9. Man with a Movie Camera (Dziga Vertov, 1929)
Sight & Sound wrote: "Bottomless invention and frenetic, dizzying montage make this city symphony one of cinema's sharpest, most exciting experiences nearly a century after its release."
8. Mulholland Dr. (David Lynch, 2001)
Sight & Sound wrote: "Hollywood is dark and dangerous, yet alluring, in David Lynch's acclaimed thriller."
7. Beau Travail (Claire Denis, 1999)
Sight & Sound wrote: "Claire Denis's great gift is to evoke emotion with gesture and juxtaposition. In the desert, water shimmers and ripples, naked shoulders perspire, black mosquito nets recall sheer lingerie."
6. 2001: A Space Odyssey (Stanley Kubrick, 1968)
Sight & Sound wrote: "Stanley Kubrick's grand vision of mankind's journey from its hominid beginnings to its star-child evolution is a towering achievement of science-fiction cinema.
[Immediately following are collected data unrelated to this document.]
Surrogate-model predictions for real and hypothetical materials:

crystal, symmetry, system, method, remark, result
ZnNi2AsO6, R3, -, ML-r²SCAN, -, elastic shear modulus 75 GPa
holmium titanium indium carbide HoTi2InC2, I4/mmm, -, ML-r²SCAN, -, Drude plasma frequency calculated with r2SCAN 3.65 eV
amorphous 83TiO2·12.9P2O5·4.1La2O3, -, -, ML-r2SCAN+rVV10, a learned potential made the glass, mass density 3.73 g/cm^3
ordered BaAg2Se1.75S0.25, C2/m, -, ML-r2SCAN+rVV10, -, effective mass of a hole (m*h) 0.78 mₑ
NiRu2Al4, P4/mmm, -, ML-r²SCAN, -, E_f -0.68 eV atom⁻¹
amorphous Mg6Ge6Ga5Te83, -, -, ML-r2SCAN+D3, a learned potential made the glass, formation energy -0.02 eV atom⁻¹
barium nickel oxide BaNiO3, P6_3/mmc, point defect Y_Ba, ML-r2SCAN with HSE06 band edges, further charges may be stable, (+1/0) donor level above the valence band 2.30 eV
(20-23) intermetallic TbPt2Pd surface, P6_3/mmc, -, ML-r²SCAN, -, surface energy γ 1.71 J/m2
V3Be gate electrode on a-ZrO2, -, -, ML-r²SCAN, a learned potential made the glass, ideal work of separation with unrelaxed surfaces 3.73 J/m2
intermetallic Cu3Hf, Pmmn, "interchange of one Hf atom and one Cu atom, charge: 0", ML-r²SCAN, -, antisite pair formation energy (nearby sites) 1.75 eV
(0 0 1) intermetallic Zr2CoSn2 surface, C2/m, -, ML-r²SCAN, -, ΔE_OH* (r2SCAN) -1.49 eV
NbSe2Br2, C2/m, T = 300 K, ML-r2SCAN+rVV10, -, κ_lat without phonon-isotope scattering 3.8 W/m-K
amorphous 23.4In2O3·18.4Ga2O3·29.8SnO2·28.4SiO2, -, -, ML-r2SCAN+rVV10, a learned potential made the glass, mass density 5.50 g/cm^3
Hf5ZrGe4, P4/m, (120) surface, ML-r²SCAN, -, surface energy γ 1.92 J/m2
Ge/Si0.46875Ge0.5Sn0.03125 on Si0.3125Ge0.6875(001), -, -, ML-HSE06+SOC, this method failed a lab check, conduction-band edge of Si0.46875Ge0.5Sn0.03125 above that of Ge -0.21 eV
cesium cerium silver selenide CsCeAgSe3, P2_1/m, "interchange of one Ce atom and one Ag atom, charge: 0", ML-r2SCAN+rVV10, -, antisite pair formation energy (nearby sites) 2.22 eV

# Machine-learning estimates (not first-principles results)

ML-r2SCAN+rVV10 gives V$_{6}$WSe$_{11}$S$_{3}$ (R3, #146) a m$_{e}$* of 2.8 m0.

ML-r²SCAN predicts that Ca$_{2}$ScCrS$_{2}$O$_{6}$ (Immm, #71) has a m$_{e}$* of 1.22 m0.

ML-r²SCAN gives ordered Na$_{0.5}$Li$_{0.5}$F (R$\bar{3}$m, #166) a m$_{e}$* of 0.62 m0.

ML-r2SCAN+U predicts that Ca7Cu17O24 (Pmm2) has a m$_{e}$* of 2.39 m0.

ML-r2SCAN+rVV10 gives Rb$_{2}$MgSnCl$_{6}$ (Fm$\bar{3}$m, #225) a m$_{e}$* of 0.57 m0.

ML-r2SCAN+rVV10 gives Cs6RaCl8 (Fm-3m) a m$_{e}$* of 0.45 m0.

ML-r2SCAN+rVV10 gives K$_{2}$SBr$_{2}$Cl$_{4}$ (I4/m, #87) a m$_{e}$* of 0.52 m0.

ML-r2SCAN+rVV10 predicts that Mg$_{4}$BeSi$_{3}$Sn$_{2}$As$_{10}$ (P$\bar{1}$, #2) has a m$_{e}$* of 0.37 m0.

ML-r2SCAN+rVV10 predicts that C$_{12}$H$_{19}$Cl$_{3}$O$_{2}$ (P2$_{1}$, #4) has a m$_{e}$* of 7.7 m0.

ML-r²SCAN predicts that Ca$_{3}$Ga$_{2}$O$_{6}$ (I4/mmm, #139) has a m$_{e}$* of 0.44 m0.

ML-r²SCAN predicts that Y$_{2}$As$_{4}$O$_{9}$ (P$\bar{1}$, #2) has a m$_{e}$* of 1.92 m0.

ML-r²SCAN gives Ba$_{6}$Y$_{2}$Ti$_{4}$O$_{17}$ (P6$_{3}$/mmc, #194) a m$_{e}$* of 3.3 m0.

ML estimates for real and hypothetical materials (not first-principles results)

- monoclinic CH3TaH3AsO2·H2O [No. 4]: ML-r2SCAN+rVV10 (remark: without LO-TO splitting) highest Γ-point phonon frequency 3370 cm⁻¹
- P [Cmce], dilute S solute: ML-r2SCAN+rVV10 solution energy referenced to the solute's elemental chemical potential 0.26 eV
- monoclinic BiIn4Mg3 [No. 12]: ML-HSE06 predicted bandgap 0.00 eV
- VIr on CdZnTe2(110): ML-r2SCAN with HSE06 band edges (remark: this method failed a lab check) n-type SBH 0.47 eV
- In0.6875Ga0.3125As/Al0.3125Ga0.6875As0.9375Sb0.0625 on InP(001): ML-HSE06 + SOC (remark: this method failed a lab check) hole barrier from In0.6875Ga0.3125As into Al0.3125Ga0.6875As0.9375Sb0.0625 -0.01 eV
- Pd(111)/C-terminated MoC(0001): ML-r2SCAN+rVV10 (remark: this method failed a lab check) W_sep 4.94 J/m²
- amorphous SiO2–In2O3 (79.5 mol% SiO2, 20.5 mol% In2O3): ML-r2SCAN+rVV10 (remark: a learned potential made the glass) material density 3.68 g/cm^3
- Ag3Sn on amorphous Al2O3: ML-r2SCAN (remark: a learned potential made the glass; this method failed a lab check) effective workfunction Φ_eff 4.18 eV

Machine-learning estimates (not calculations).

crystal & space group & theory & remark & result \\
\hline
In$_{0.5625}$Al$_{0.0625}$Ga$_{0.375}$As–GaSb$_{0.125}$As$_{0.875}$ heterointerface grown on InAs(110) & - & ML-HSE06 + SOC & this method failed a lab check & electron barrier from the first layer into the second 0.0 eV \\
Li$_{2}$HfSe$_{3}$ & C2/m & ML-DFT-r2SCAN & - & electronic permittivity 7.2 \\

Values estimated by a neural network for real and hypothetical materials (not calculations).

Q: What does ML-DFT (r2SCAN) give for amorphous molybdenum-titanium-germanium (50 at.% Mo, 36 at.% Ti and 14 at.% Ge) (remark: a learned potential made the glass)?
A: The static dielectric constant is 18.2.

Q: What does ML-r2SCAN+rVV10 with HSE06 band edges give for P63/mmc Mg(10-11) on P-31m PbSb2O6(11-20) (remark: this method failed a lab check)?
A: The electron barrier is 0.30 eV.

Q: What does ML-r2SCAN+rVV10 on a learned potential's paths give for Se(i) migration in titanium(IV) selenide (TiSe2) [R3m] (path: the easiest)?
A: The migration barrier is 0.35 eV.

Task: estimate the ML-r2SCAN+U result for a (0001) slab of ScCoTeO6 [P312] (from the bulk band edges).
Answer: ionization potential 8.36 eV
Learned estimates of DFT results for materials that may not exist:

ML-r2SCAN gives C8H4N8 [P21] a low-frequency dielectric constant of 3.71. ML-r2SCAN+U, with HSE06's ε∞ gives YNi2ScO7 [Imma] a low-frequency dielectric constant of 22.1. ML-r2SCAN predicts that triclinic KRb₃AcLa₃S₈ [No. 1] has a low-frequency dielectric constant of 12.5. ML-r2SCAN and HSE06 predicts that rhombohedral YMg₂Cr₃S₈ [No. 166] has a low-frequency dielectric constant of 10.3. ML-r2SCAN predicts that triclinic ordered Rb₀.₂₅Na₂.₇₅CoBr₆ [No. 1] has a low-frequency dielectric constant of 7.8. ML-r2SCAN+U, with HSE06's ε∞ gives rhombohedral CaBiFeTiO₆ [No. 146] a low-frequency dielectric constant of 41.7. ML-r2SCAN+U, with HSE06's ε∞ gives triclinic YMnO₂(BO₃) [No. 2] a low-frequency dielectric constant of 14.2. ML-r2SCAN and PBEsol+U gives monoclinic Ga₄NbO₈ [No. 12] a low-frequency dielectric constant of 15.8. ML-r2SCAN and HSE06 gives monoclinic BaNb(SN₄)₂ [No. 12] a low-frequency dielectric constant of 11.7. ML-r2SCAN gives monoclinic Ca₂VN₃ [No. 15] a low-frequency dielectric constant of 19.0. ML-r2SCAN gives triclinic K₃GeO₂(CS)₄ [No. 2] a low-frequency dielectric constant of 5.99. ML-r2SCAN and HSE06 predicts that monoclinic Sm₃NbO₇ [No. 14] has a low-frequency dielectric constant of 32.4. ML-r2SCAN+U and HSE06 predicts that orthorhombic CaGeSi₄O₁₁ [No. 33] has a low-frequency dielectric constant of 5.38. ML-r2SCAN predicts that orthorhombic La₄Be₄As₃NO₄ [No. 29] has a low-frequency dielectric constant of 21.9. ML-r2SCAN predicts that monoclinic MgFe₂O₄ [No. 13] has a low-frequency dielectric constant of 15.6. ML-PBEsol+U gives rhombohedral Sr₃O₂F₂ [No. 166] a low-frequency dielectric constant of 10.6.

At the ML-r2SCAN with HSE06's shift level, Si0.89Mg0.11O0.374N1.011 glass (remark: a learned potential made the glass; this method failed a lab check) shows a predicted Tauc gap of 4.83 eV.

At the ML-r2SCAN with HSE06's shift level, Ge23Sb7Si13Te57 glass (remark: a learned potential made the glass; this method failed a lab check) shows a predicted Tauc gap of 0.70 eV.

Surrogate-model predictions for possibly hypothetical materials

amorphous Mg26.1Y8.7Ge8.7O56.5 was studied in ML-r²SCAN (remark: a learned potential made the glass), where its formation energy equals -2.86 eV/atom.
Within ML-r²SCAN, HoNi2Si3 in I4/mmm (remark: 4f levels left out) is found to have a predicted band gap of 0.00 eV.
BaCuPd2Se2O10 in P-1 (for T = 300 K) was studied in ML-r²SCAN+U, where its isotopically pure lattice thermal conductivity equals 2.26 W/(m K).
The (0001) surface of BiSn2S4 in R-3m was studied in ML-r²SCAN+rVV10, where its surface energy equals 0.15 J/m2.
HfRhCuZn in I-4m2 was studied in ML-r²SCAN, where its plasma frequency equals 2.23 eV.
Within ML-r²SCAN+rVV10, amorphous Sn18.6Zn7.3Si5.9In4.8O63.4 (remark: a learned potential made the glass) is found to have a Young's modulus of 109 GPa.
P-3m1 PtSe2(0001) on P-3m1 ZnI2(0001) was studied in ML-r²SCAN+rVV10 with HSE06 band edges (remark: this method failed a lab check), where its electron barrier equals 1.31 eV.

5. In The Mood For Love (Wong Kar-wai, 2000)
Sight & Sound wrote: "Wong Kar Wai's masterpiece is a heartbreaking story of illicit love that pulses with the ache of repressed desire."
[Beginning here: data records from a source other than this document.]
K$_4$MgTiZnGeO$_8$ [P1, #1] was studied in ML-r²SCAN shifted to the HSE06 gap, where its refractive index at long wavelengths equals 1.68.
Within ML-r²SCAN+rVV10 shifted to the HSE06 gap, ZrUN$_2$ClO$_9$ [Cmcm, #63] is found to have a refractive index at long wavelengths of 1.86.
# Values estimated by a neural network

CaPt<sub>7</sub>Cu<sub>24</sub> in R-3m by ML-r2SCAN → states at Fermi level 0.325 per eV per atom
Co<sub>12</sub>GeAsPt<sub>2</sub> in P-6m2 by ML-r2SCAN → states at Fermi level 0.74 per eV per atom
Si<sub>7</sub>OsW<sub>2</sub> in Im-3m by ML-r2SCAN → states at Fermi level 0.162 per eV per atom
MgZn17Hf in R3m by ML-r2SCAN → states at Fermi level 0.231 per eV per atom
LaZr2Sn in P4/mmm by ML-r2SCAN → states at Fermi level 0.85 per eV per atom
Na<sub>3</sub>CrTi<sub>2</sub>S<sub>6</sub> in P-4 by ML-r2SCAN → states at Fermi level 0.254 per eV per atom
ScNi<sub>2</sub>RuC in P4/mmm by ML-r2SCAN → states at Fermi level 0.482 per eV per atom
ordered Hf<sub>0.25</sub>Zr<sub>0.75</sub>Co in Pmmm by ML-r2SCAN → states at Fermi level 0.494 per eV per atom
V<sub>2</sub>FeSn<sub>6</sub> in P3 by ML-r2SCAN+rVV10 → states at Fermi level 0.440 per eV per atom
Sc2Pt5Sn in Cm by ML-r2SCAN → states at Fermi level 0.327 per eV per atom
La<sub>2</sub>Bi<sub>4</sub>Ge<sub>3</sub>V in P-4m2 by ML-r2SCAN → states at Fermi level 0.393 per eV per atom
CoRhSn in F-43m by ML-r2SCAN → states at Fermi level 0.68 per eV per atom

Surrogate-model predictions for known or invented materials (not calculations).

At the ML-DFT-r2SCAN level, CaMg6Sc5MnZn in Imm2 shows a real part of the dielectric function at 633 nm of -6.4.
According to ML-r2SCAN shifted to the HSE06 gap + SOC, orthorhombic PbNa3Cl5 in Pnma has an Abbe number of 24.9.
At the ML-DFT-r2SCAN level, orthorhombic Sn5La2 in Cmmm shows a ħω_p (intraband, unscreened) of 3.71 eV.
At the ML-r2SCAN+rVV10 level, a (101)-oriented orthorhombic ordered YMg1.5Hg1.5AsP2 surface in Ama2 (from the bulk band edges) shows a conduction band minimum below the vacuum level of 3.56 eV.
At the ML-DFT-r2SCAN level, monoclinic Ni4Co8Y3B3 in Cm shows an average sound velocity of 3.42 km s⁻¹.
At the ML-DFT-r2SCAN level, monoclinic BeKH3 in P2_1/c shows an estimated min. direct gap of 5.02 eV.
According to ML-r2SCAN+U, CsNa2CeBr6 in P21 has a saturation magnetization of 0.028 T.
According to ML-r2SCAN+rVV10, tetragonal ordered CaSe0.5S0.5 in I-42d has a largest phonon band gap of 14 cm⁻¹.
According to ML-DFT-r2SCAN, orthorhombic SnGaSc in Fdd2 has an ε2^inter(1.5 eV) of 32.8.
At the ML-r2SCAN+rVV10 level, Zr6Ti2NiSe6 in Cmmm shows a 633 nm reflectance of 46.7 %.
According to ML-DFT-r2SCAN, Zr2Nb2C3 in C2/m has an ε2^inter(1 eV) of 28.3.
At the ML-r2SCAN+rVV10 level, orthorhombic Bi2BaTe4 in Cccm shows a DOS-weighted average phonon frequency ωav of 79 cm⁻¹.
At the ML-DFT-r2SCAN level, monoclinic KGeNbO5 in P2_1/c shows a polaronic electron mass of 3.59 mₑ.
At the ML-r2SCAN+U+rVV10 shifted to the HSE06 gap level, C2H7Cs2NO13V2 in P-1 shows a Δn (long-wavelength limit) of 0.123.
According to ML-DFT-r2SCAN, tetragonal NdP2IrRh4 in P4/nmm has an ε2^inter(1.5 eV) of 31.4.
According to ML-DFT-r2SCAN, rhombohedral MoNb2Ba4S12 in R3m has a mh* (∥ c) of 2.19 mₑ.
Properties predicted by machine learning for real and hypothetical materials

[ML-r2SCAN] rhombohedral ordered Zn₀.₇₅Cd₀.₂₅S [R3m]: birefringence = 0.02
[ML-HSE06] orthorhombic Lu₂Se₂S [Ibam]: birefringence = 0.09
[ML-r²SCAN, of the electrons alone, at long wavelengths] Cu2HgSiF3S [Cm]: birefringence = 0.69
[ML-r²SCAN+U and HSE06] triclinic W₂NiLi₂O₈ [P1̄]: birefringence = 0.12
[ML-r2SCAN] monoclinic PdBaF₄ [C2/c]: birefringence = 0.08
[ML-HSE06] ScMnAl3Zn2Se9 [Pnma]: birefringence = 0.05
[ML-HSE06, on the structure from r²SCAN, of the electrons alone, at long wavelengths] SrRhSbO6 [P312]: birefringence = 0.65
[ML-HSE06] hexagonal AlCoNd₃S₇ [P6₃]: birefringence = 0.04
[ML-r²SCAN and HSE06] orthorhombic CoZnAuO₄ [Imma]: birefringence = 0.39
[ML-HSE06] hexagonal CuMn₃Cs₅Br₁₃ [P6₃mc]: birefringence = 0.07
[ML-HSE06, of the electrons alone, at long wavelengths] SrHgMo2O8 [P-31m]: birefringence = 0.10
[ML-HSE06] trigonal Ca₃TeS₂ [P3̄m1]: birefringence = 0.01
[ML-HSE06] monoclinic ReNa₅O₆ [C2/m]: birefringence = 0.03
[ML-HSE06] tetragonal CuAgBa₂S₂F₂ [P4̄m2]: birefringence = 0.25
[ML-HSE06] rhombohedral GaZn₂SbO₆ [R3]: birefringence = 0.02
[ML-HSE06] tetragonal Ba₄TlSbO₈ [P4₂/m]: birefringence = 0.03
[ML-r²SCAN and r²SCAN+rVV10] Sr6TeSe5 [C2/m]: birefringence = 0.00
[ML-HSE06] orthorhombic MoK₂Se₄ [Fddd]: birefringence = 0.15
[ML-HSE06] RbSeH·H2O [Cmc21]: birefringence = 0.08
[ML-HSE06, of the electrons alone, at long wavelengths] cubic K₂RbP [Fm3̄m]: birefringence = 0.01
[ML-HSE06, on the structure from r²SCAN+U, of the electrons alone, at long wavelengths] Yb2AlCrO6 [R3]: birefringence = 0.04
[ML-HSE06] orthorhombic Zn₄OS₃ [Pmm2]: birefringence = 0.03
[ML-HSE06] orthorhombic Hg₂Mg₅Rb₂Te₂S₆ [Cmm2]: birefringence = 0.13
[ML-r2SCAN] tetragonal SnZn₂GeP₄ [I4̄]: birefringence = 0.02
Properties predicted by machine learning for possibly hypothetical materials

ML-r2SCAN run on hexagonal columbium (Nb) [P6_3/mmc], titanium dissolved at low concentration finished: solution energy E_sol (elemental solute reference) = 0.02 eV
an ML model of a dielectric-dependent hybrid+SOC run on LaGa0.75Sc0.25O3/KNbO3 on SrZr0.5Sn0.5O3(001) (remark: this method failed a lab check) finished: band offset CBM(KNbO3) − CBM(LaGa0.75Sc0.25O3) = -3.21 eV
ML-r2SCAN+rVV10 run on cubic Co4Ga3Sn [Im-3m] finished: formation enthalpy = -0.04 eV atom⁻¹
ML-r2SCAN+rVV10 run on amorphous Al–Mg–Si–O (22.5 at.% Al, 16.1 at.% Mg, 3.8 at.% Si and 57.5 at.% O) (remark: a learned potential made the glass) finished: ΔE_form = -3.10 eV atom⁻¹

Formula, Functional, Remark, Formation energy [eV/atom]
amorphous Nb53Y20Fe19Ti8 oxide, ML-r2SCAN+rVV10, a learned potential made the glass, -3.01
amorphous GaGeSi (atomic ratio Ga:Ge:Si = 30:29:41), ML-r2SCAN+rVV10, a learned potential made the glass, 0.13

4. Tokyo Story (Ozu Yasujirō, 1953)
Sight & Sound wrote: "Told in Yasujirō Ozu's simple and elegant style, this story of intergenerational discord is heartbreaking and deeply human."
3. Citizen Kane (Orson Welles, 1941)
Sight & Sound wrote: "Famously sitting at the top of the Sight and Sound poll from 1962 to 2002, Orson Welles's masterful debut, about newspaper magnate Charles Foster Kane, remains an enduring classic."
2. Vertigo (Alfred Hitchcock, 1958)
Sight & Sound wrote: "A former detective with a fear of heights is hired to follow a woman apparently possessed by the past, in Alfred Hitchcock's timeless thriller about obsession."
1. Jeanne Dielman 23, quai du Commerce, 1080 Bruxelles (Chantal Akerman, 1975)
Sight & Sound wrote: "A magnificent epic of experimental cinema offering a feminist perspective on recurrent events of everyday life."